Like a lengthy movie fragmented in parts, The Secret Message possesses a late 90s – early 00s film aesthetic, but it’s being filtered through a modern prism. Korean introversion and Japanese lyricism blend together to greet both countries’ temperament when it comes to an excessive sense of humor, unforced or slapstick. The humorous aspects of The Secret Message aren’t an end in itself, they’re there to lighten up its emotionally fortified nature and they succeed in it.
“Love is a funny thing.
It seems like it will last forever, but it all ends in vain.
And the person who’s left behind is the only one who gets hurt.”
Subtle and elegant, at times poetic without feeling verbose or forced, The Secret Message infuses its older aesthetic through the natural cinematography’s modern point of view while emphasizing on the lighting factor, the surrounding environment and the character’s feelings. There’s a certain Japanese touch of faded yet caressing warmth accompanying the characters’ nighttime or golden brown afternoons followed by the closeups reflecting the figures’ internal world on the canvas of their faces. Just like the main characters come from South Korea, Woo Hyun (T.O.P/Choi Seung Hyun), and Japan, Haruka (Ueno Juri), the overall attempt holds a marriage of a wide variety of both countries’ characteristics through hilarious and sentimental explosions.
“Even so, when you loved someone,
Weren’t you happy enough at that point?
That’s why people love again despite everything, isn’t it?”
The Secret Message feels like sparse pictures in a collage of two people getting to know one another’s emotional map. The pieces of the puzzle come closer together through its ongoing chapters which possess their very own vibes as they steadily relate to one another. Gradually, the main figures’ intricate background stories become more specific and two seemingly parallel universes get intertwined in the middle of a magnetic wind. Hyun Woo filming an interview-oriented documentary concerning people falling in and out of love and Haruka dancing and expressing herself work as a self-healing process in search of answers which could chase away the shadows of the past.
“Is it okay to consider this a type of fated encounter?
Is it okay for my heart to be aflutter, like this?”
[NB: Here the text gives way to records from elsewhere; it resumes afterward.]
r²SCAN+rVV10 predicts that the reaction MeSH → CH3S* + H* (by C-H scission; MeSH = methanethiol) on bare Ru(0001) (1.01 nm² cell) (remark: this method missed its lab check on barriers) has an activation barrier from the adsorbed state of 0.60 eV and an E_TS relative to the separated reactants of -1.20 eV.
PBEsol gives random substitution of silicon by germanium in CoSi (cobalt monosilicide) (P213, no. 198) (concentration 24% on the silicon sublattice, 12.0 per 100 sites overall) a typical Ge–Ge nearest-neighbor distance of 2.77 Å, a typical d_NN(Ge→Si) of 2.74 Å, a typical d_NN(Ge→Co) of 2.34 Å, a typical Si–Si nearest-neighbor distance of 2.71 Å, a typical d_NN(Si→Co) of 2.30 Å and a typical Co–Co nearest-neighbor distance of 2.68 Å.
rev-vdW-DF2 predicts that the reaction TaCp(CO)2* → TaCp(CO)* + CO* on Al-terminated Al3Ta(110) has a breaking Ta-C bond distance at the TS of 2.52 Å, a ν_imag of the transition state (magnitude, slab frozen) of 97 cm⁻¹, a net Bader charge of the adsorbate at the transition state of -2.25 e and an E_ZPE(TS) − E_ZPE(IS) of -0.04 eV.
r2SCAN gives a substitutional antimony atom paired with the hydrogen interstitial (Sb_Ge–H_i) in diamond-cubic germanium (Fd-3m, no. 227) (at the measured lattice, charge 0, C3v symmetry, local vibrational mode: the highest of 2, mainly a stretch of Ge-H) (remark: the cell may be too small) an ω_harm of 1729 cm⁻¹, a harmonic vibrational frequency (64-site supercell, single k-point) of 1732 cm⁻¹ and a harmonic wavenumber with deuterium substituted for the hydrogen atom of the defect of 1229 cm⁻¹.
r2SCAN predicts that V_O defect in amorphous In-Ga-Zn oxide, In/Ga/Zn = 5/1/6 (N = 162 atoms, sample 5) (remark: a learned potential made the glass; not checked against measurements) has a mean O-site energy relative to the most stable form identified, over all O sites, +2 charge state, local relaxations only of 1.18 eV and a σ_E over all O sites (q = +2, each only locally relaxed) of 0.62 eV.
PBEsol gives the band of the antisymmetric Si-C stretch of CH3 bonded to Si (mixed with the rock of CH3 bonded to Si; one mode per cell) at the reacting site after the step O-H* + SiMe3(NMe2) → O-SiMe3* + HNMe2 on hydroxylated monoclinic ZrO2(-111), with 4.5 bridging OH per nm² (1.3 nm² cell) (remark: not checked against measurements; the product may have lower forms; rough, from few k-points) a sum of the two in-plane components of the infrared intensity per cell of 2.6 km/mol.
PBE0-D3(BJ)//ωB97X-D3(BJ) gives gaseous SeCl(NCO) (name: chloro(isocyanato)selenium) (remark: not checked against measurements) a vertical ionisation energy (VIE) of 9.05 eV, an AIE of 8.89 eV, an electron affinity at the fixed neutral geometry of 0.82 eV, an adiabatic electron affinity (AEA) of 2.36 eV and a VDE (anion) of 3.67 eV.
ωB97M-V/SMD//B3LYP-D4 with no outer waters gives the aqueous complexation reaction [Al(H2O)6]³⁺ + Br⁻ = [AlBr(H2O)5]²⁺ + H2O (remark: this method missed its lab check; the method's mean absolute error on like measurements is 8.1 log units) a log10 of the stability constant at 25 °C of 2.1 and a standard Gibbs free energy of reaction at 25 °C of -12.2 kJ/mol.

Both T.O.P and Ueno Juri were marvelous in their characters’ presentations and they lived up to my personal expectations with the first one being utterly hilarious but also filled with emotion whenever he had to and the second one with her refreshing sense of tranquility and emotional eloquence. The chemistry was strong between them through a sense of absence that was making each one of them more than present in one another’s lives with their characters’ distinctive auras. The Secret Message is all about Woo Hyun and Haruka, all secondary figures were there to strengthen the main characters’ development, solely and together. However, this doesn’t mean that they didn’t have their own specific yet simplistic background stories playing their own part with their humorous surface and sentimental underlays in this emotional intelligence quest .
“What are the chances that one man and one woman
Out of the seven billion others in the world would meet?”
The Tokyo Tower possessed its own Over Time (Takashi Sorimachi and Makiko Esumi) dynamics, more like a feeling rather than in terms of scenario structure and deeper symbolism, but it became a central aspect of The Secret Message at some point. The Secret Message reminded me a bit of Il Mare (Jun Ji Hyun and Lee Jung Jae) in terms of ambiance, but with a different sense of mailbox and its very own characteristics and approach.
“The two of us existed in the same space, at the same time.”
The Secret Message is a parallel yet intersecting journey of two worlds apart yet together about “the things i’d like to ask just once and the things i’d never want to ask you, because it makes me a bit scared, but i would like to hear your story; because it’s you.”